[lbo-talk] drug war news

123hop at comcast.net 123hop at comcast.net
Sun May 22 16:33:18 PDT 2011


...which is what I said, but not using so many words. Having been to Mexico many times over the last thirty years, I seriously doubt U.S. produce was better. But it was definitely cheaper.

I was missing the piece about how NAFTA also made the cross-border trafficking much easier....but otherwise ....I was not so far off the mark.

Joanna

----- Original Message ----- From: "Dennis Claxton" <ddclaxton at earthlink.net>

At 01:40 PM 5/22/2011, Carrol Cox wrote:


>But NAFTA's only role was making smuggling
>easier, not in its impact on rural Mexico.
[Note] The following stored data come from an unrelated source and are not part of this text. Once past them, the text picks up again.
Formula  Space group  Method  Magnitude of the hydrostatic piezoelectric strain constant [pC/N]
BiCa2InO6  R3  ML-DFT-r2SCAN  3.95
Gd3Ga5ZrO14  P321  ML-DFT-r2SCAN  0.00
HgZn4Te4S  Imm2  ML-r2SCAN+rVV10 and r2SCAN  0.52
Ca2Gd2MgTi3O12  P1  ML-DFT-r2SCAN  14.01
CuVS2  R3m  ML-DFT-r2SCAN  1.48
CaB3O5(OH)  Pna21  ML-DFT-r2SCAN  4.15
NiCd2HgSe4  I-4  ML-r2SCAN+rVV10 and r2SCAN  0.02
Rb2Se2  P-62m  ML-r2SCAN+rVV10 and r2SCAN  0.04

Learned estimates of DFT results for materials that may not exist (not simulated directly).

According to ML-r2SCAN+rVV10, a-(In2O3)0.705(Ta2O5)0.2(SiO2)0.095 (remark: a learned potential made the glass) has a Young modulus of 102 GPa.

At the ML-r2SCAN+rVV10 level, a-Si6Te42S52 (remark: a learned potential made the glass) shows a Young modulus of 15.9 GPa.

At the ML-r2SCAN+rVV10 level, amorphous Si48Hf47Al5 oxide (remark: a learned potential made the glass) shows a Young modulus of 92 GPa.

According to ML-r2SCAN+rVV10, amorphous Sn45Se55 (remark: a learned potential made the glass) has a Young modulus of 25.0 GPa.

According to ML-r2SCAN+rVV10, amorphous Ge97La3 oxide (remark: a learned potential made the glass) has a Young modulus of 45.1 GPa.

According to ML-r2SCAN+rVV10, a-(Al2O3)0.441(La2O3)0.254(HfO2)0.305 (remark: a learned potential made the glass) has a Young modulus of 111 GPa.

At the ML-r2SCAN+rVV10 level, a-In33Te67 (remark: a learned potential made the glass) shows a Young modulus of 24.7 GPa.

According to ML-r2SCAN+rVV10, a-Si93H7 (at.%, 2.192 g/cc) (remark: a learned potential made the glass) has a Young modulus of 104 GPa.

At the ML-r2SCAN+rVV10 level, amorphous B59Al41 oxynitride with 40% N (remark: a learned potential made the glass) shows a Young modulus of 119 GPa.

At the ML-r2SCAN+rVV10 level, amorphous La64Ba28Te8 oxide (remark: a learned potential made the glass) shows a Young modulus of 57 GPa.

According to ML-r2SCAN+rVV10, amorphous Pb89Zr6Ca5 oxide (remark: a learned potential made the glass) has a Young modulus of 32.4 GPa.

According to ML-r2SCAN+rVV10, a-(P2O5)0.53(Sc2O3)0.34(Ga2O3)0.13 (remark: a learned potential made the glass) has a Young modulus of 69 GPa.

Surrogate-model predictions for possibly hypothetical materials:

We ran ML-r2SCAN+rVV10 on K3NaH3F (space group Pc) and found that its electron effective mass is 0.81 electron masses.

When Ba2FeNdO5 (space group P2_1/m) is calculated with ML-r2SCAN+U, the electron effective mass is 10.5 electron masses.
Machine-learning estimates for known or invented materials (not first-principles results).

BaSrNI (space group R-3m, No. 166) was studied in ML-r2SCAN+rVV10, where its predicted lowest direct bandgap equals 1.81 eV.
Within ML-r²SCAN, K2LiAg3(CN)6 (space group Cm) is found to have a predicted lowest direct bandgap of 3.03 eV.
Within ML-r²SCAN, YO2 (space group Immm) is found to have a predicted lowest direct bandgap of 4.00 eV.
Ag2MgSnS4 (space group Pc, No. 7) was studied in ML-HSE, where its predicted lowest direct bandgap equals 2.11 eV.
Within ML-HSE, KYOsCl6 (space group P-31c, No. 163) is found to have a predicted lowest direct bandgap of 3.46 eV.
Be2SeS (space group R3m, No. 160) was studied in ML-HSE, where its predicted lowest direct bandgap equals 4.58 eV.
Within ML-GW (G0W0 from r2SCAN), In2TeSe4 (space group I4/m, No. 87) is found to have a predicted lowest direct bandgap of 2.41 eV.
AgCuFeSnS4 (space group Pc) was studied in ML-r²SCAN, where its predicted lowest direct bandgap equals 0.59 eV.
Within ML-HSE06+D3, Mn3Cu3HgGe6I21 (space group Pca21, No. 29) is found to have a predicted lowest direct bandgap of 2.09 eV.
perovskite YbGaO3 was studied in ML-HSE, where its predicted lowest direct bandgap equals 4.45 eV.
MgSrF4 (space group P4/mmm, No. 123) was studied in ML-HSE, where its predicted lowest direct bandgap equals 9.00 eV.
Within ML-r2SCAN+rVV10, C3H18ClLaBrO13P3 (space group Cc) is found to have a predicted lowest direct bandgap of 5.45 eV.
Within ML-HSE, Ba3Y2Ir2O12 (space group Pn-3m, No. 224) is found to have a predicted lowest direct bandgap of 1.50 eV.
PrSmS3 (space group R-3, No. 148) was studied in ML-r2SCAN+rVV10 (remark: 4f levels left out), where its predicted lowest direct bandgap equals 2.89 eV.
Within ML-r2SCAN+U+rVV10, Rb4Ti4OBr12 (space group C2/m, No. 12) is found to have a predicted lowest direct bandgap of 1.14 eV.
Within ML-HSE, EuBr2 (space group Fm-3m) is found to have a predicted lowest direct bandgap of 3.46 eV.
Within ML-r²SCAN, TlTi2SbO8 (space group Cmmm, No. 65) is found to have a predicted lowest direct bandgap of 1.98 eV.
BaY2Te4 (space group Pnma, No. 62) was studied in ML-r²SCAN, where its predicted lowest direct bandgap equals 1.09 eV.
Cu2CdSiTe4 (space group Pmn21) was studied in ML-r2SCAN+rVV10, where its predicted lowest direct bandgap equals 0.82 eV.
Within ML-r2SCAN+rVV10, Ca6Ta4SnSe2S15 (space group Pna21, No. 33) is found to have a predicted lowest direct bandgap of 1.08 eV.
Within ML-HSE, C10H8LiN2O6Ni2 (space group P-1, No. 2) is found to have a predicted lowest direct bandgap of 3.56 eV.
CdNb2O6 (space group R3m, No. 160) was studied in ML-r²SCAN, where its predicted lowest direct bandgap equals 3.35 eV.
YV5O14 (space group P21/c, No. 14) was studied in ML-HSE, where its predicted lowest direct bandgap equals 3.73 eV.
Sr2AcCoAg2F12 (space group Pmm2, No. 25) was studied in ML-r2SCAN+U, where its predicted lowest direct bandgap equals 0.51 eV.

I see you didn't read (or listen to) the rest of the interview:

LIVESEY: One thing that occurred with NAFTA was it allowed American produce, you know, especially, you know, agricultural produce, into the Mexican market. And essentially the Americans, their produce was cheaper and better than the Mexicans'. So essentially what that did is it wiped out the Mexican agricultural sector to a great extent. So a lot of the small farmers in central Mexico who were just, you know, barely getting by suddenly were out of work, and they essentially migrated north to cities like Juárez where factories had been set up, in the maquiladoras, and to take advantage of, you know, free trade, essentially to exploit Mexican workers and produce goods for the American market. And so you saw Juárez in the sort of late '90s, early 2000s actually become a prosperous city­you know, a lot more investment there and a large growth in population. Well, then a couple of things happened. One is that a lot of those jobs vanished when suddenly China and India became the place to be, to send your manufacturing. So you had now this displaced population in northern Mexico who couldn't go back to the land to make a living because they couldn't compete with American produce, and increasingly their only economic opportunity was the drug trade. This was essentially dealing in narcotics. So they became employees of the drug cartels. And that­so now you have a significant portion of the Mexican population that is involved somehow, either directly or indirectly involved, in the drug trade. It is now considered the second biggest export and industry in Mexico is the drug trade, after oil production.